The EPA’s new biodiesel and renewable diesel mandates require 5.4 billion gallons in 2026 and 5.7 billion in 2027, versus 3.35 billion last year, but industry output is likely to fall short. EPA estimates meeting the rule will require 6.07 billion gallons this year, while the EIA forecasts only 1.52 billion gallons of biodiesel and 3.53 billion gallons of renewable diesel in 2026, implying a compliance gap that could lift diesel and RIN prices. The policy is supportive for biofuel producers, but it raises feedstock, logistics, and compliance-cost pressures across refiners and the broader fuel market.

Analysis

The immediate winners are not just biodiesel producers, but the whole compliance chain: RIN generators, renewable diesel refiners with idle optionality, and agricultural processors that can capture a policy-driven margin re-rate.
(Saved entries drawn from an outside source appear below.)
| compound | symmetry | case | theory | remark | result |
|---|---|---|---|---|---|
| ordered Zr₃In₀.₅Al₀.₅ | Pm3̄ | - | ML-DFT-r2SCAN | - | K0 101 GPa |
| Ga₀.₅₆₂₅In₀.₄₃₇₅As/Ga₀.₃₁₂₅In₀.₆₈₇₅P, strained to InP (001) | - | - | ML-HSE06 with spin–orbit coupling | this method failed a lab check | barrier height for holes going from In₀.₄₃₇₅Ga₀.₅₆₂₅As to In₀.₆₈₇₅Ga₀.₃₁₂₅P 0.33 eV |
| BiO₂(100) on top of BP(110) | - | - | ML-r2SCAN+rVV10 with HSE06 band edges | - | barrier height for holes going from BiO₂ to BP -0.23 eV |
| Zn(0001) bonded to Pt₂Si(101) | - | - | ML-r2SCAN+rVV10 | this method failed a lab check | reversible work per unit area to separate the interface into two free surfaces 2.06 J/m^2 |
| Bi(0001) on Pd2Si(10−11) (Fe2P structure) | - | - | ML-r2SCAN+rVV10 | this method failed a lab check | reversible work per unit area to separate the interface into two free surfaces 1.13 J/m^2 |
| Hg₀.₀₆₂₅Cd₀.₇₅Mg₀.₁₈₇₅Se₀.₃₁₂₅Te₀.₆₈₇₅/Cd₀.₈₁₂₅Zn₀.₁₈₇₅Se, strained to CdSe₀.₈₇₅Te₀.₁₂₅ (001) | - | - | ML-HSE06 with spin–orbit coupling | this method failed a lab check | barrier height for holes going from Hg₀.₀₆₂₅Cd₀.₇₅Mg₀.₁₈₇₅Se₀.₃₁₂₅Te₀.₆₈₇₅ to Zn₀.₁₈₇₅Cd₀.₈₁₂₅Se 0.56 eV |
| Ag₃SbSe₂S₂ | C2 | N_Se defect | ML-DFT-HSE06 | further charges may be stable | E(0/−1) - E_VBM 0.49 eV |
| La3Si on amorphous HfO2 | - | - | ML-DFT-r2SCAN | a learned potential made the glass; this method failed a lab check | eWF 3.26 eV |
| Sn₁₁CaBa₄O₁₆ | Pm | neutral V_O defect, in the oxygen-rich limit | ML-r2SCAN+rVV10 | - | E_f 3.76 eV |
| glassy W₁₅Si₁₁C₅₇H₁₇ (at.%, 3.127 g/cm3) | - | - | ML-r2SCAN+rVV10 | a learned potential made the glass | E_form 0.43 eV per atom |
| Ni(001) bonded to corundum-structured Ga₂O₃(112̄0) | - | - | ML-r2SCAN+rVV10 with HSE06 band edges | - | barrier height ΦBn 0.88 eV |
| GdBiV6O18 | I213 | - | ML-DFT-r2SCAN | - | hole effective mass mh* 8.2 m₀ |
| SnRuLa | C2/m | - | ML-DFT-r2SCAN | - | G-modulus 36.1 GPa |
| Al₂Pt₂PdMnMg₂ | I4mm | - | ML-DFT-r2SCAN | - | free-carrier plasma frequency 5.58 eV |
| NbIn on a ZrO₂ substrate | - | - | ML-DFT-r2SCAN | a learned potential made the glass; this method failed a lab check | eWF 4.04 eV |
| Zn₁₁PdMg | C2/m | - | ML-DFT-r2SCAN | - | K0 94 GPa |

The bigger second-order effect is that a shortfall in physical blending forces the market to lean harder on credits, which tightens the marginal cost of compliance even if outright diesel prices pause. That creates a convex setup where a relatively small supply miss can translate into a disproportionately large move in RINs and crack spreads over the next 1-3 quarters. The most interesting setup is that capacity exists on paper, but the bottleneck is restart speed, feedstock logistics, and 45Z uncertainty. That means the market can remain under-supplied through most of 2026 even if producers are “ramping,” because compliance is measured monthly while plant reactivation, permitting, and procurement are quarterly-to-annual constraints. If soybean oil tightens into Q4 as expected, the feedstock complex likely becomes the transmission mechanism: soy crush margins improve first, then soybean basis firms, then diesel compliance costs bleed into fuel prices. Consensus likely underestimates how political this becomes if diesel prices rise ahead of the midterms. The administration has an incentive to preserve farmer support, but refiners and fuel distributors have more visible consumer pass-through, so the policy response could end up being messy and delayed rather than cleanly supportive. The contrarian risk is that the market is already pricing in a lot of the mandate story; the real upside comes only if physical output misses by enough to force meaningful RIN bank drawdown, which would be a 2H26 event rather than an immediate one. From a trading standpoint, this is a relative-value and optionality story more than a directional commodity call. The cleanest expression is long the compliance beneficiaries and short the fuel-cost losers, while keeping duration short enough to avoid getting whipsawed by policy headlines or any sudden 45Z clarification.